— Text under study —
Issue (i): Whether the defect in maintaining duplicate bills justified the addition made in assessment under Rule 58(11) of the Kerala Value Added Tax Rules, 2005.
Analysis: Rule 58(11) requires bills or invoices to be issued in duplicate and the duplicate to be kept in the business premises. Since the bills were not computer-generated and the duplicate copies were maintained in ink, the defect was treated as a valid irregularity supporting the assessment.
Conclusion: The addition based on duplication of bills was upheld.
Issue (ii): Whether the estimation made after rejection of the accounts suffered from any legal infirmity.
Analysis: The assessment was based on suppression noticed from interception of a vehicle, an unrecorded inter-state purchase, and duplicate bills. The estimation made by the Assessing Officer was found to have a reasonable nexus with the detected defalcations, and the principles governing best judgment assessment were applied.
Conclusion: The rejection of accounts and the estimation of turnover were upheld.
Final Conclusion: The revision failed and the assessment additions, as modified in appeal, were sustained.
Ratio Decidendi: In best judgment assessment, once suppression or defects in accounts are established, the estimation must be sustained if it bears a reasonable nexus to the detected irregularities.

— Work to be completed —
Using the text on the Kerala Value Added Tax assessment, decide whether it agrees with each of these statements, answering yes or no and quoting the words that settle the matter: (a) Rule 58(11) calls for the duplicate bill to be kept in the business premises. (b) The bills in the case were computer-generated. (c) The estimation of turnover was set aside.

— Recorded information —
DFT results

compound & symmetry & functional & result & observed \\
\hline
MnIn24Si23O72 & P312 & DFT (r2SCAN) & density 4.76 g/cm³; energy above competing phases 80 meV/atom; cohesive energy 5.45 eV/atom & - \\
Na$_3$Ca$_3$AlP$_4$ & P6$_3$mc & DFT (r2SCAN) & density 2.21 g/cm³; energy above competing phases -36 meV/atom; cohesive energy 3.45 eV/atom & Na3Ca3AlP4 (phase not stated): density = 2.21 g/cm³ (200 K, hexagonal, X-ray density) \\
beta-gallium telluride & - & r²SCAN+rVV10 & density 5.38 g/cm³; energy above competing phases -83 meV/atom; cohesive energy 3.18 eV/atom & GaTe (monoclinic, C2/m): density = 5.44 g/cm³ \\
InAl$_2$P$_3$ & Cc & DFT (r2SCAN) & density 3.28 g/cm³; energy above competing phases 3 meV/atom; cohesive energy 3.91 eV/atom & - \\
SrSc$_2$Pt$_3$ & Pnma & DFT (r2SCAN) & density 10.19 g/cm³; energy above competing phases 102 meV/atom; cohesive energy 5.56 eV/atom; states at Fermi level 0.53 per eV per atom & - \\
MgHfBr$_6$ & P$\bar{3}$1c & r²SCAN+rVV10 & density 4.78 g/cm³; energy above competing phases -13 meV/atom; cohesive energy 3.81 eV/atom & - \\
Sr4Cu2O7 & P21/c & DFT (r2SCAN) & density 5.45 g/cm³; energy above competing phases -33 meV/atom; cohesive energy 4.88 eV/atom & - \\
Ca$_4$CdO$_5$ & I4/m & DFT (r2SCAN) & density 4.31 g/cm³; energy above competing phases 0 meV/atom; cohesive energy 5.20 eV/atom & - \\
infinite-layer CaCuO$_2$ & - & r²SCAN+U & density 4.82 g/cm³; energy above competing phases 13 meV/atom & - \\
SrAc5Se8 & I-4 & r²SCAN+rVV10 & density 7.55 g/cm³; energy above competing phases 5 meV/atom; cohesive energy 5.41 eV/atom; states at Fermi level 0.52 per eV per atom & - \\
LaAu$_3$Al$_4$ & P4/mmm & DFT (r2SCAN) & density 8.72 g/cm³; energy above competing phases 1 meV/atom; states at Fermi level 0.44 per eV per atom & - \\
Ca$_4$N$_2$S & Cmcm & r²SCAN+rVV10 & density 2.80 g/cm³; energy above competing phases 12 meV/atom; cohesive energy 4.49 eV/atom & - \\
MoGeAs & C2/m & DFT (r2SCAN) & density 7.98 g/cm³; energy above competing phases 55 meV/atom; cohesive energy 4.28 eV/atom; states at Fermi level 0.11 per eV per atom & - \\
CrP$_2$O$_7$ & P2$_1$ & r²SCAN+U & density 3.04 g/cm³; energy above competing phases 24 meV/atom & - \\
CsMg$_4$P$_3$ & P4/mmm & r²SCAN+rVV10 & density 2.70 g/cm³; energy above competing phases -1 meV/atom; cohesive energy 3.15 eV/atom & - \\
CrW$_{17}$Se$_{36}$ & P$\bar{6}$m2 & HSE06+D3 & density 9.68 g/cm³; energy above competing phases 31 meV/atom & - \\
lithium pyroarsenate & P$\bar{1}$ & DFT (r2SCAN) & density 3.19 g/cm³; energy above competing phases 8 meV/atom; cohesive energy 4.39 eV/atom & - \\
Ce2Ni4Ga3 & C2/m & DFT (r2SCAN) & density 7.90 g/cm³; energy above competing phases 192 meV/atom; cohesive energy 4.26 eV/atom; states at Fermi level 1.19 per eV per atom & - \\
Hf$_2$Zr$_3$N$_4$ & P$\bar{3}$m1 & DFT (r2SCAN) & density 9.58 g/cm³; energy above competing phases 38 meV/atom; cohesive energy 7.19 eV/atom; states at Fermi level 0.45 per eV per atom & - \\
Hf$_3$TaO & Pm$\bar{3}$m & DFT (r2SCAN) & density 13.93 g/cm³; energy above competing phases 94 meV/atom; cohesive energy 7.06 eV/atom; states at Fermi level 0.43 per eV per atom & - \\
RbFe$_2$Se$_3$ & Cmcm & DFT (r2SCAN) & density 4.43 g/cm³; energy above competing phases -35 meV/atom; cohesive energy 3.75 eV/atom & - \\
Cs$_2$MnF$_8$ & Pnma & r²SCAN+rVV10 & density 4.31 g/cm³; energy above competing phases 253 meV/atom; cohesive energy 3.37 eV/atom & - \\
Ag$_2$CuFeO$_4$ & P2/m & r²SCAN+U & density 6.85 g/cm³; energy above competing phases 20 meV/atom & - \\
NaTaSiO$_5$ & C2/c & DFT (r2SCAN) & density 5.32 g/cm³; energy above competing phases -18 meV/atom; cohesive energy 6.43 eV/atom & - \\
NiPt$_3$ & R$\bar{3}$m & DFT (r2SCAN) & density 18.54 g/cm³; energy above competing phases 3 meV/atom; cohesive energy 5.52 eV/atom; states at Fermi level 0.77 per eV per atom & - \\
PbTiS$_2$ & R$\bar{3}$m & DFT (r2SCAN) & density 5.88 g/cm³; energy above competing phases 3 meV/atom; states at Fermi level 0.53 per eV per atom & - \\
CoSbS & P213 & DFT (r2SCAN) & density 7.12 g/cm³; energy above competing phases 21 meV/atom; cohesive energy 3.76 eV/atom & density = 7.08 g/cm³ (ullmannite type, 298 K, high-pressure modification, X-ray density) \\
monoclinic CuMnO$_2$ & - & DFT (r2SCAN) & density 5.46 g/cm³; energy above competing phases -3 meV/atom; cohesive energy 4.72 eV/atom & density = 5.34 g/cm³ (crednerite) \\
CuSi23O48 & C2 & DFT (r2SCAN) & density 2.69 g/cm³; energy above competing phases 46 meV/atom; cohesive energy 6.31 eV/atom & - \\
Pt$_2$InS$_3$ & P$\bar{3}$m1 & r²SCAN+rVV10 & density 8.78 g/cm³; energy above competing phases 83 meV/atom; cohesive energy 4.52 eV/atom; states at Fermi level 0.29 per eV per atom & - \\
FeIrBr$_6$ & P$\bar{3}$1c & r²SCAN+rVV10 & density 5.70 g/cm³; energy above competing phases -5 meV/atom; cohesive energy 3.19 eV/atom & - \\
Y5In3 & P63/mcm & r²SCAN+rVV10 & density 5.64 g/cm³; energy above competing phases 25 meV/atom; cohesive energy 4.25 eV/atom; states at Fermi level 1.18 per eV per atom & - \\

— Exercise result —
(a) Yes: "the duplicate to be kept in the business premises".
(b) No: "the bills were not computer-generated".
(c) No: "The rejection of accounts and the estimation of turnover were upheld."